LSH had advised that pursuing a new buyer on the open market would not see a materially different sale value and this had been confirmed by the red book valuation. Every £1m increase in capital value (i.e. capital receipt) would deliver circa 4.8% saving on the revenue account, namely an annual saving of £48k. By comparison, the annual cost of the units was £1.26million of unrecoverable unbudgeted revenue, at a time when the Council already had a deficit on its revenue account and was relying upon its reserves to fund that deficit and manage risk events and key priorities.

 

The original offer from RHL was documented in the Cabinet papers and was summarised at the meeting. A sale to RHL would require the Council to loan RHL £16.4m for an indeterminate number of years. This loan would be impaired every year, based upon the overall recoverability determined by the underlying value of RHL as an entity (namely whilstever RHL was in negative equity and/or not generating sufficient cash to be self-supporting). This impairment would be set against the future loan balance (a deferred capital receipt). In addition, the Council would at the same time make a financial commitment to support RHL with working capital for 27 years until it generated sufficient operating profit to repay the borrowing interest. This would amount to a total of £10m, also to be impaired every year by around the amount of interest that was accrued by not being paid in cash and set off in the Council’s revenue account, making it a real cost to the Council.

 

Members were informed that the Council had to take account of its current financial position. The Council’s agreed priority was to preserve its revenue reserves, manage financial risks and preserve services for residents by ensuring it maintained sufficient reserves to manage financial shocks. Property speculation was not one of these priorities.

 

In summary, the Leader expressed regret that more value could not be extracted from the disposal of the units at this time but reasserted that the offer from the registered provider represented the best value to the Council, a view that was corroborated by the Council’s Corporate Manager – Legal Services and Interim Monitoring Officer and the Executive Head of Finance and S151 Officer. The Members of the Cabinet expressed support for the suggested approach to dispose of the 82 units to the registered provider.

 

The Cabinet RESOLVED that

 

(i)            having revisited the options appraisal for the disposal of Blocks C and D in light of the withdrawal by Prime Developments and considering the Council’s current financial position and the current market position, the acceptance of the renewed offer by the registered provider, as set out in Exempt Report No.
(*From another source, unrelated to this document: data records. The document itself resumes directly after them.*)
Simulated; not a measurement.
{"formula": "SrIn2Ga2", "space_group": "I4/mmm", "property": "Bader charges", "method": {"name": "r²SCAN, with Bader's analysis of the density", "program": "our DFT code", "known_error": "In our tests on over 100 crystals, our DFT code's and VASP's mean charges of an element differed by 0.01 e in the median, and by about 0.3 e at most, in perchlorates, where our DFT code's match a calculation with all the electrons."}, "notes": ["A Bader charge is not an oxidation state: in a salt it's usually smaller, and in an alloy it also counts how the atoms share the space.", "Our own script averages the atoms' charges, and gives any maximum of the density on a bond between two like atoms of a non-metal or metalloid to those atoms.", "Electrons between the atoms, as in an electride, count as an atom's unless the density has a maximum there."], "caution": "The crystal's structure or ground state is in some doubt; see the notes after the results.", "values": {"mean_charges_e": {"Sr": 1.42, "In": -0.37, "Ga": -0.34}, "mean_basin_volumes_Å3": {"Sr": 21.6, "In": 28.7, "Ga": 24.3}}, "structure": {"cell": {"a": 4.718, "c": 11.45}, "sites": [["Sr", "2a", 0, 0, 0], ["In", "4e", 0, 0, 0.3774], ["Ga", "4d", 0, 0.5, 0.25]], "relaxed_in": "r²SCAN", "starting_structure": "a calculated one from the Alexandria database"}, "ground_state": {"method": "r²SCAN", "program": "our DFT code", "energy_above_hull_meV_per_atom": 57, "magnetic_order": "none"}, "notes_on_the_results": {"notes": ["The remaining notes are on the crystal's structure and ground state.", "Another structure of this formula, one built by analogy with a form of SrGa₂Al₂, in space group I4/mmm too but with its atoms arranged differently, lies 53 meV per atom below the crystal."]}, "run_times": {"this_property": ["Our DFT code, r²SCAN single point with Bader charges (5 atoms, 864 k-points): 15 s on 4 vCPUs (AMD EPYC)."]}}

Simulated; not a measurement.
{"formula": "RbH2SeI", "space_group": "Pmma", "property": "electric field gradients and quadrupole couplings", "method": {"name": "r²SCAN+rVV10", "program": "dft", "known_error": "In our tests on 74 crystals, 83 quadrupole couplings of various elements lay typically 10% from the measured ones, and within 25% four times in five, though small ones can be far off."}, "notes": ["The gradients are for atoms at rest. Vzz is the tensor's principal value of largest size. A coupling is the size of eQVzz/h, for the isotope's tabulated quadrupole moment Q (Stone, IAEA, INDC(NDS)-0833, 2021).", "Spin–orbit coupling is left out, which can move the gradients at and beside I. In our tests it moved some heavy elements' by next to nothing, and Bi's in Bi₂Se₃ by over half.", "Our tests had no ²H.", "The remaining notes are on the crystal's structure and ground state.", "The gap in r²SCAN+rVV10 is typically 20 to 30% too narrow, by our tests.", "With spin–orbit coupling a gap in r²SCAN+rVV10 is usually too narrow, so it needn't be nearer the real one than the gap without."], "caution": "The crystal's structure or ground state is in some doubt; see the notes after the results.", "structure": {"cell": {"a": 9.832, "b": 5.41, "c": 5.874}, "sites": [["Rb", "2a", 0, 0, 0], ["H", "4k", 0.25, 0.1976, 0.3616], ["Se", "2e", 0.25, 0, 0.5369], ["I", "2f", 0.25, 0.5, -0.0125]], "relaxed_in": "r²SCAN+rVV10", "starting_structure": "a calculated one, made by putting other elements into a structure from the Materials Project or the Crystallography Open Database and relaxing it with the learned potential PET-OMat"}, "values": {"sites": {"Rb": {"Vzz_1e21_V_per_m2": 3.42, "asymmetry": 0.26, "isotope": "87Rb", "quadrupole_coupling_size_MHz": 11.0, "highest_NQR_line_MHz": 5.58}, "H": {"Vzz_1e21_V_per_m2": 1.47, "asymmetry": 0.15, "isotope": "2H", "quadrupole_coupling_size_MHz": 0.102, "highest_NQR_line_MHz": 0.08}, "Se": {"Vzz_1e21_V_per_m2": -45.4, "asymmetry": 0.54}, "I": {"Vzz_1e21_V_per_m2": -4.31, "asymmetry": 0.59, "Vzz_axis": "along a", "isotope": "127I", "quadrupole_coupling_size_MHz": 71.7, "highest_NQR_line_MHz": 20.3}}}, "ground_state": {"method": "r²SCAN+rVV10", "program": "dft", "energy_above_hull_meV_per_atom": 35, "magnetic_order": "none"}, "notes_on_the_results": {"notes": ["By Löwdin's projections, I's p orbital along the axis of Vzz holds 1.93 electrons, and the two across it 1.89 each on average. These counts move charge from anions to cations, so they compare only between sites with like neighbours, and to about 0.03 electron. In our tests an imbalance of under 0.2 electron followed the gradient poorly.", "The remaining notes are on the crystal's structure and ground state.", "The crystal's relaxation moved far from the starting structure."]}, "run_times": {"this_property": ["r²SCAN+rVV10 single point with electric field gradients (10 atoms, 120 k-points): 33 s on 4 vCPUs (Intel Xeon).", "r²SCAN+rVV10 single point (10 atoms, 120 k-points): 37 s on 4 vCPUs (Intel Xeon).", "Together these used 4.7 vCPU-minutes."]}}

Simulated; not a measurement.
{"formula": "CsPdNpTe3", "space_group": "P2_1/m", "property": "altermagnetism and spin splitting", "method": {"name": "r²SCAN+rVV10", "program": "dft", "known_error": "Its classing of a given order agreed with a second analysis for all 137 antiferromagnets in our tests, so it is as sure as the calculated order and structure."}, "notes": ["These values belong to the calculated collinear order, which may well not be the real one, and another order would have others.", "The values leave out spin–orbit coupling.", "The remaining notes are on the crystal's structure and ground state.", "A partly filled 5f shell has several states in r²SCAN, and a calculation can end in one that is up to 0.1 eV per atom above the lowest, with another gap and another ranking of the magnetic orders. In our tests, r²SCAN's volumes for metals with moments on uranium, plutonium or americium ran from 6% too small to 15% too large.", "The moments on neptunium are the spins alone, without the orbital moment, which opposes the spin and is usually as large or larger. The real moments on neptunium, and their order, may be quite different, and in many such metals they vanish.", "DFT can miss strong correlation in the 5f bands of neptunium, so the real states at the Fermi level may be quite different.", "r²SCAN+rVV10 can give a metal moments that are too large, or that the real one lacks, and can choose the wrong order."], "caution": "The crystal's structure or ground state is in some doubt; see the notes after the results.", "structure": {"cell": {"a": 10.166, "b": 4.402, "c": 10.667, "beta": 114.11}, "sites": [["Cs", "2e", 0.2219, 0.25, 0.2554], ["Pd", "2e", 0.0883, 0.25, 0.5988], ["Np", "2e", 0.6884, 0.25, 0.1483], ["Te", "2e", 0.1112, 0.25, 0.8672], ["Te", "2e", 0.5212, 0.25, 0.8327], ["Te", "2e", 0.8053, 0.25, 0.4632]], "relaxed_in": "r²SCAN+rVV10", "starting_structure": "a calculated one from the Alexandria database"}, "values": {"is_altermagnet": false, "largest_spin_moment_within_a_sphere_μB": 3.53}, "ground_state": {"method": "r²SCAN+rVV10", "program": "dft", "energy_above_hull_meV_per_atom": 54, "magnetic_order": "antiferromagnetic"}, "notes_on_the_results": {"notes": ["In the calculated order, spins are parallel out to 7.64 Å, and opposed in all of the Np–Np pairs at 7.90 Å and in all at 8.45 Å. The real crystal's pattern can be another.", "It isn't an altermagnet, since a translation takes one spin's atoms to the other's, which makes the two spins' bands the same at every k-point. None of the orders that were searched is one.", "The remaining notes are on the crystal's structure and ground state.", "Against the structure on which the magnetic orders were first compared, the lowest one's relaxation strains the crystal by up to 1.3% and shifts atoms by up to 0.06 Å."]}}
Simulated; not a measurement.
{"formula": "Cu2NiSn", "space_group": "P4/mmm", "property": "Bader charges", "method": {"name": "r²SCAN, with Bader's analysis of the density", "program": "our DFT code", "known_error": "In our tests on over 100 crystals, our DFT code's and VASP's mean charges of an element differed by 0.01 e in the median, and by about 0.3 e at most, in perchlorates, where our DFT code's match a calculation with all the electrons."}, "notes": ["A Bader charge is not an oxidation state: in a salt it's usually smaller, and in an alloy it also counts how the atoms share the space.", "Our own script averages the atoms' charges, and gives any maximum of the density on a bond between two like atoms of a non-metal or metalloid to those atoms.", "Electrons between the atoms, as in an electride, count as an atom's unless the density has a maximum there.", "The values leave out spin–orbit coupling."], "structure": {"cell": {"a": 3.703, "c": 3.919}, "sites": [["Cu", "2e", 0, 0.5, 0.5], ["Ni", "1a", 0, 0, 0], ["Sn", "1c", 0.5, 0.5, 0]], "relaxed_in": "r²SCAN", "starting_structure": "a calculated one from the Alexandria database"}, "values": {"mean_charges_e": {"Cu": -0.06, "Ni": -0.22, "Sn": 0.35}, "mean_basin_volumes_Å3": {"Cu": 12.3, "Ni": 12.6, "Sn": 16.5}}, "ground_state": {"method": "r²SCAN", "program": "our DFT code", "energy_above_hull_meV_per_atom": 107, "magnetic_order": "none"}, "run_times": {"this_property": ["Our DFT code, r²SCAN single point with Bader charges (4 atoms, 3,920 k-points): 31 s on 4 vCPUs (Intel Xeon)."]}}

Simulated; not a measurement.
{"formula": "NaLuRuH6", "space_group": "F-43m", "property": "Mössbauer parameters", "of": {"nucleus": "99Ru"}, "method": {"name": "r²SCAN", "program": "dft", "known_error": "In our tests its isomer shifts missed 11 measured ones by 0.06 mm/s on average, of a range of 1.9."}, "notes": ["The parameters are for atoms at rest. Velocities are for the γ ray of 89.4 keV.", "The isomer shift is against Ru metal, from the density at the nucleus by a straight line that is fitted to the measured shifts of 11 sites. Four of those are complex ions, which we calculated in salts of our own choice.", "The remaining notes are on the crystal's structure and ground state.", "The gap in r²SCAN is typically 20 to 30% too narrow, by our tests."], "values": {"sites": {"Ru": {"isomer_shift_mm_per_s": -0.08, "quadrupole_coupling_mm_per_s": 0}}}, "structure": {"cell": {"a": 6.884}, "sites": [["Na", "4a", 0, 0, 0], ["Lu", "4b", 0.5, 0.5, 0.5], ["Ru", "4c", 0.25, 0.25, 0.25], ["H", "24g", 0.0042, 0.25, 0.25]], "relaxed_in": "r²SCAN", "starting_structure": "a calculated one, made by putting other elements into a structure from the Materials Project or the Crystallography Open Database and relaxing it with the learned potential PET-OMat"}, "ground_state": {"method": "r²SCAN", "program": "dft", "energy_above_hull_meV_per_atom": 0, "magnetic_order": "none"}, "notes_on_the_results": {"notes": ["By Löwdin's projections, Ru's d orbitals hold 7.56 electrons. These counts move charge from anions to cations, so they compare only between sites with like neighbours, and to about 0.03 electron."]}, "run_times": {"this_property": ["r²SCAN single point with electric field gradients (9 atoms, 8×8×8 k-mesh): 13 s on 4 vCPUs (Intel Xeon).", "r²SCAN single point (9 atoms, 8×8×8 k-mesh): 10 s on 4 vCPUs (Intel Xeon).", "Together these used 92 vCPU-seconds."]}}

REG2542, be approved;

 

(ii)          the Executive Head of Property and Growth, in consultation with the Leader of the Council, the Economy, Skills and Regeneration Portfolio Holder, the Executive Head of Finance and the Corporate Manager – Legal Services, be authorised to enable the disposal of the 82 residential apartments in line with the approach set out in the Exempt Report and subject to agreement being received from the Secretary of State; and

 

(iii)         the disposal would also be subject to revised Heads of Terms, ensuring that no unreasonable restrictions would be placed on the use of the commercial units involved.